* [What you need to do]: Beginning with the first line below, please restate each line exactly, down to and including the line containing "monoclinic MgSe₆Y₂Zr (#13), spin-restricted".
-- Data follows --
Calculated properties

monoclinic Ni₇O₈ (#12)
functional: r2SCAN+U
volumetric mass density: 6.29 g/cm^3

triclinic Cd₄CoMo₁₂O₄₈Zn₇ (#1)
functional: r2SCAN+U
compression modulus: 77 GPa

hexagonal NiP₂Th₂ (#194), (112̄8) face, spin-restricted
functional: DFT (r2SCAN)
surface energy σ: 1.6 J/m^2

orthorhombic MoO₆Tl₂ (#61)
functional: DFT (r2SCAN)
ΔH_f: -1.4 eV/atom

monoclinic As₄MgSb₂Zn₂ (#12)
functional: r2SCAN+rVV10
net magnetization: 0.0 Bohr magnetons per atom

Y2CoSe2F4 (P-3m1)
functional: r2SCAN+rVV10
ΔH_f: -3.1 eV/atom

monoclinic ArSe₂ (#15)
functional: r2SCAN+rVV10
volume: 34 Å³/atom

half-Heusler AsHfIr
functional: the RPA on formation and cohesion (on r2SCAN's orbitals)
remark: from grey As
RPA formation energy: -0.91 eV/atom

Ga2TaTe5 (P-1)
functional: r2SCAN+rVV10
volume: 31 Å³/atom

tetragonal AsClCu₅Li₂ (#129)
functional: DFT (r2SCAN)
net magnetization: 0.0 Bohr magnetons per atom

monoclinic MgSe₆Y₂Zr (#13), spin-restricted
functional: r2SCAN+rVV10
volume: 27 Å³/atom

orthorhombic NbNiSi (#62), (112) face, spin-restricted
functional: DFT (r2SCAN)
surface energy σ: 2.5 J/m^2

orthorhombic CIn (#28)
functional: r2SCAN+rVV10
net magnetization: 0.0 Bohr magnetons per atom

orthorhombic NbSi₂Zr (#38)
functional: DFT (r2SCAN)
ΔH_f: -0.8 eV/atom

tetragonal Mn₂O₃Se₂Y₂ (#139)
functional: hybrid DFT (HSE06)
calculated direct gap E_g^dir: 2.79 eV

MgSc₂Se₄ spinel
functional: r2SCAN+rVV10
calculated direct gap E_g^dir: 1.50 eV
lab value: optical gap 2.3 eV (a weak edge, below a stronger one near 2.8 eV, at 295 K, from a Tauc plot of absorption, on a powder)

monoclinic BiLaPdS₅ (#7)
functional: r2SCAN+rVV10
volumetric mass density: 5.82 g/cm^3
energy relative to competing phases: 52 meV atom⁻¹
cohesive energy: 4.36 eV/atom

tetragonal CLuMn (#131), double counting: fixed, bands: r2scan, kelvin: 600
functional: r2SCAN+DMFT at 600 K with a fixed double counting, paramagnetic
energy gap from paramagnetic DMFT: 0.0 eV
maximum persistent local magnetic moment along one axis in the paramagnetic state (DMFT): 1.46 μB
maximum instantaneous local moment along a single axis (DMFT): 2.35 μB

monoclinic C₂CuFeO₆ (#5)
functional: r2SCAN+U+rVV10
calculated direct gap E_g^dir: 1.57 eV

Mn3InAl5 (P4/nmm)
functional: DFT (r2SCAN)
ΔH_f: -0.2 eV/atom

V7Mn5C4 (P4/mmm)
functional: DFT (r2SCAN)
volume: 11 Å³/atom

tetragonal CsMgMnSb₂ (#131)
functional: DFT (r2SCAN)
net magnetization: 0.8 Bohr magnetons per atom

monoclinic CuSiZr₂ (#11)
functional: DFT (r2SCAN)
ΔH_f: -0.6 eV/atom

Y3CuAs2O2 (C2/m)
functional: r2SCAN+rVV10
volumetric mass density: 5.78 g/cm^3
energy relative to competing phases: 132 meV atom⁻¹
cohesive energy: 5.89 eV/atom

{"compound": "ZnGaAlS4", "space_group": "I-4", "system": "Bi substituting for Zn, 1 in 5", "method": "PBEsol+D3(BJ)", "calculated largest gap near E_F [eV]": 1.746, "calculated energy separation between the highest filled and lowest empty states [eV]": 0.198}
{"compound": "Zn3BeSe4", "space_group": "P-43m", "system": "Ga-on-Zn substitution (GaZn), 1 in 12", "method": "DD-r2SCANH", "calculated largest gap near E_F [eV]": 2.022, "calculated energy separation between the highest filled and lowest empty states [eV]": 0.627, "total spin magnetic moment of the cell [μB]": 1, "largest single-site spin moment (m_max) [μB]": 0.271}
{"compound": "In4P3As", "space_group": "P3m1", "method": "PBEsol+D3(BJ)", "calculated largest gap near E_F [eV]": 0.284, "calculated energy separation between the highest filled and lowest empty states [eV]": 0.284}
{"compound": "K2AsHF6", "space_group": "P1", "system": "neutral F vacancy (site 2 of 6), 30-atom cell", "method": "HSE06", "calculated largest gap near E_F [eV]": 2.803, "calculated energy separation between the highest filled and lowest empty states [eV]": 2.803, "total spin magnetic moment of the cell [μB]": 1, "largest single-site spin moment (m_max) [μB]": 0.203}
{"compound": "CuAuK4As2", "space_group": "C2/m", "system": "Mg-on-Au substitution (MgAu), 1 in 4", "method": "r2SCAN50", "remark": "doubtful: the cell isn't fully relaxed", "calculated largest gap near E_F [eV]": 2.135, "calculated energy separation between the highest filled and lowest empty states [eV]": 0.000, "total spin magnetic moment of the cell [μB]": 0.750, "largest single-site spin moment (m_max) [μB]": 0.056}
{"compound": "Ag2SiS3", "space_group": "Cc", "system": "Pt-on-Ag substitution (PtAg) (site 1 of 2), 1 in 12", "method": "HSE06", "remark": "doubtful", "calculated largest gap near E_F [eV]": 1.288}
{"compound": "Cd4Zn3S4Se3", "space_group": "R3m", "system": "P substituting for S (site 3 of 4), 1 in 12", "method": "B3PW91", "remark": "doubtful", "calculated largest gap near E_F [eV]": 1.555, "total spin magnetic moment of the cell [μB]": 0.000, "largest single-site spin moment (m_max) [μB]": 0.000}
{"compound": "ZrHfSSe3", "space_group": "P3m1", "method": "HSE06+D3(BJ)", "calculated largest gap near E_F [eV]": 0.959, "calculated energy separation between the highest filled and lowest empty states [eV]": 0.959}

crystal & symmetry & theory & remark & B/G ratio & speed of sound (longitudinal) [km/s] & transverse elastic wave velocity vt [km/s] & mean sound speed [km/s] & Debye temp. [K] & κL,min [W/m·K] \\
\hline
pyrochlore cadmium pyroniobate & - & r2SCAN & - & 1.92 & 6.73 & 3.73 & 4.16 & 530 & 1.4 \\
Sc₅Pt₆In & Immm, orthorhombic & r2SCAN & metallic, and in good metals electrons carry most of the heat & 3.80 & 4.11 & 1.82 & 2.05 & 234 & 0.63 \\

HSE06 on r2SCAN geometries run on amorphous In-Ga-O with In:Ga = 1:2, O atom (bonded to 1 In and 2 Ga; 3.06 Å from the defect) at interstitial H (charge -1; as a hydroxyl; nearest metals Ga at 2.3 Å, Ga at 2.5 Å, In at 2.7 Å, Ga at 2.9 Å and In at 3.1 Å) (remark: such values missed their lab check; a learned potential made the glass; metals trap two of the electrons, and in HSE06 such forms are almost never as stable as charge +1) finished: electric quadrupole coupling constant C_Q of the O-17 nucleus = 5.32 MHz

SnGeSi6 (R3m), +2.4% biaxial strain in the (0001) plane by GFN1-xTB (tight binding) => calculated minimum vertical band gap 0.236 eV
tetragonal Sn2Cs2Cl3Br3 (#99) by HSE06@PBE => calculated minimum vertical band gap 1.111 eV [lab value: CsSnCl1.5Br1.5 (alloy, Pm-3m): band gap 2.26 eV (diffuse reflectance)]
cubic rubidium silicofluoride, +1% uniaxial strain along [001] by HSE06 hybrid DFT => calculated minimum vertical band gap 9.097 eV
tetragonal SnScSe2I (#119), +3% uniaxial strain along [001], other dimensions held by GGA-PBE => calculated minimum vertical band gap 0.767 eV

Computed values

When the Au_i defect in α-quartz SiO2 [P3221, No. 154] (charge 0, spin 1/2, about C1 symmetry, nucleus: O with 2 Si at 1.63 to 1.64 Å and 1 Au at 2.33 Å, 2.33 Å from the atom with the most spin) is calculated with HSE (remark: this charge is never the stable one), the isotropic ¹⁷O hyperfine coupling a is -39.2 MHz, the axial ¹⁷O hyperfine coupling b (A∥ = a + 2b) is -5.83 MHz, the quadrupole coupling eQVzz/h of ¹⁷O is -5.31 MHz, the field-gradient asymmetry η is 0.64, the net spin on the atom (in its Voronoi cell) is 0.040 electrons and the net s spin on the atom (in its PAW sphere) is 0.004 electrons.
DFT results

Crystal  System  Functional  Remark  Fermi-referenced Rh 3d5/2 XPS binding energy calibrated to a single measured peak [eV]  EB(Rh 3d5/2) − EB(substrate Rh 3d5/2) [eV]  Rh 3d5/2 BE shift from the substrate line (initial-state part only) [eV]  Final-state (screening) contribution to the Rh 3d5/2 binding energy shift from the substrate line [eV]
clean (111) surface of rhodium  surface Rh atom (bonded to 9 Rh, and to Si of the adsorbate; level with the adsorbate-free surface's top heavy atom; one of 2 alike) beside reacted SiMe3Cl (split into C2H6Si (on Rh), CH3 (on Rh) and Cl (on Rh)), coverage 1.01 per nm²  r2SCAN ΔSCF on r2SCAN+rVV10 geometries  its lab check passed, but had no case like this; other products may be lower  306.77  -0.45  -0.49  0.04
Calculated properties

* D019 WIr3 in P63/mmc: DFT (r2SCAN) lattice constant a 5.520 Å, lattice constant c 4.405 Å, density 21.73 g/cm³, mean distance to the nearest neighbour 2.718 Å, mean distance from W to its 12 nearest neighbours 2.740 Å [measured: a = 5.499, c = 4.394 Å (powder, time-of-flight neutron diffraction)]
* Nd$_{2}$InTl intermetallic in P4/mmm: DFT (PBEsol) lattice constant a 3.835 Å, lattice constant c 7.667 Å, density 8.949 g/cm³, mean distance to the nearest neighbour 3.317 Å, mean distance from Tl to its 8 nearest neighbours 3.328 Å
* InSb$_{2}$Te$_{4}$, two-dimensional structure, parallel-stacked bilayer, Te on top of Sb: r²SCAN+D3(BJ) lattice constant a 4.288 Å, mean distance to the nearest neighbour 3.028 Å, height between the outermost atoms 25.02 Å, spacing of the two layers' centres 14.03 Å
* B1 lead(II) selenide: DFT (PBEsol) lattice constant a 6.102 Å, density 8.364 g/cm³, mean distance to the nearest neighbour 3.051 Å, mean distance from Se to its 6 nearest neighbours 3.051 Å [measured: a = 6.124 Å, density 8.269 g/cm³ (clausthalite, X-ray)]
Computed values

DFT-PBEsol run on tetragonal ordered Sc0.8In0.2N [I4/mmm, #139] finished: bulk modulus = 205 GPa
PET-OMAD-S+D3(BJ) (machine-learned potential) run on monoclinic InGaSeTe [Cm, #8] (remark: doubtful: it relaxed to a cell whose proportions differ from the given one's by over 8%) finished: bulk modulus = 43 GPa
DFT-PBEsol run on Ti4Pt4SnPb3 [P-43m] finished: bulk modulus = 140 GPa
DFT-PBE run on 3R-AgInO2 finished: bulk modulus = 108 GPa
PET-OMat-S (machine-learned potential) run on tetragonal Ni6TlAlN2 (nickel thallium aluminum nitride) [P4/mmm, #123] finished: bulk modulus = 174 GPa
DFT-PBEsol run on orthorhombic IrPdSi2 (iridium palladium silicide) [Pmn2_1, #31] finished: bulk modulus = 208 GPa
Stillinger-Weber (force field) run on rhombohedral Cd2Zn3Se2Te3 [R3m, #160] finished: bulk modulus = 55 GPa
DFT-PBEsol run on monoclinic Li3GaAl2O6 (lithium gallium aluminum oxide) [C2/m, #12] finished: bulk modulus = 143 GPa
MACE-MPA-0 (machine-learned potential) run on trigonal In2AlPAs2 [P3m1, #156] finished: bulk modulus = 62 GPa
revPBE+D3(BJ) run on monoclinic Se [C2, #5] finished: bulk modulus = 35 GPa; vs measured: Se (hexagonal, P3121): bulk modulus = 9.27 GPa (piston displacement)
rev-vdW-DF2 run on monoclinic SnPtS4 (tin platinum sulfide) [P2/m, #10] finished: bulk modulus = 44 GPa
Stillinger-Weber (force field) run on tetragonal Zn4TeSeS2 [P-42m, #111] finished: bulk modulus = 81 GPa
PET-OMat-S (machine-learned potential) run on Li2MgBi [P4/mmm] finished: bulk modulus = 31 GPa
DFT-PBEsol run on cubic ordered Mg0.25Zn0.75O [P-43m, #215] finished: bulk modulus = 138 GPa
DFT-PBE run on CrTaO4 [Cmmm] finished: bulk modulus = 215 GPa; vs measured: CrTaO4 (alloy, P42/mnm): bulk modulus = 181 GPa
DFT-PBEsol run on cubic ordered PbSe0.25S0.75 [Pm-3m, #221] finished: bulk modulus = 55 GPa
RPBE run on cubic NaI (sodium iodide) [F-43m, #216] finished: bulk modulus = 11 GPa; vs measured: NaI (Fm-3m): bulk modulus = 15 GPa (isothermal, static compression)
DFT-PBE run on tetragonal Sr-Sn-Pb compound SrSnPb2 [P4/mmm, #123] finished: bulk modulus = 37 GPa
MACE-MPA-0 (machine-learned potential) run on tetragonal ordered Ta0.6Nb0.4C [I4/mmm, #139] finished: bulk modulus = 366 GPa
PET-OMat-S+D3(BJ) (machine-learned potential) run on trigonal ordered GaTe0.5Se0.5 [P-3m1, #164] finished: bulk modulus = 28 GPa
GFN1-xTB (tight binding) run on BN [F-43m] finished: bulk modulus = 390 GPa; vs measured: bulk modulus = 400 GPa (zinc blende, 300 K)
PET-OMat-S (machine-learned potential) run on trigonal MgGeN2 [P3m1, #156] finished: bulk modulus = 125 GPa
SevenNet-0 (machine-learned potential) run on monoclinic CsRbBi2F8 (cesium rubidium bismuth fluoride) [P2/m, #10] finished: bulk modulus = 40 GPa
MACE-MPA-0 (machine-learned potential) run on orthorhombic Mg2Zn2S3Te [Amm2, #38] finished: bulk modulus = 51 GPa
-- Data concluded --
* [Response to this task]:
Calculated properties

monoclinic Ni₇O₈ (#12)
functional: r2SCAN+U
volumetric mass density: 6.29 g/cm^3

triclinic Cd₄CoMo₁₂O₄₈Zn₇ (#1)
functional: r2SCAN+U
compression modulus: 77 GPa

hexagonal NiP₂Th₂ (#194), (112̄8) face, spin-restricted
functional: DFT (r2SCAN)
surface energy σ: 1.6 J/m^2

orthorhombic MoO₆Tl₂ (#61)
functional: DFT (r2SCAN)
ΔH_f: -1.4 eV/atom

monoclinic As₄MgSb₂Zn₂ (#12)
functional: r2SCAN+rVV10
net magnetization: 0.0 Bohr magnetons per atom

Y2CoSe2F4 (P-3m1)
functional: r2SCAN+rVV10
ΔH_f: -3.1 eV/atom

monoclinic ArSe₂ (#15)
functional: r2SCAN+rVV10
volume: 34 Å³/atom

half-Heusler AsHfIr
functional: the RPA on formation and cohesion (on r2SCAN's orbitals)
remark: from grey As
RPA formation energy: -0.91 eV/atom

Ga2TaTe5 (P-1)
functional: r2SCAN+rVV10
volume: 31 Å³/atom

tetragonal AsClCu₅Li₂ (#129)
functional: DFT (r2SCAN)
net magnetization: 0.0 Bohr magnetons per atom

monoclinic MgSe₆Y₂Zr (#13), spin-restricted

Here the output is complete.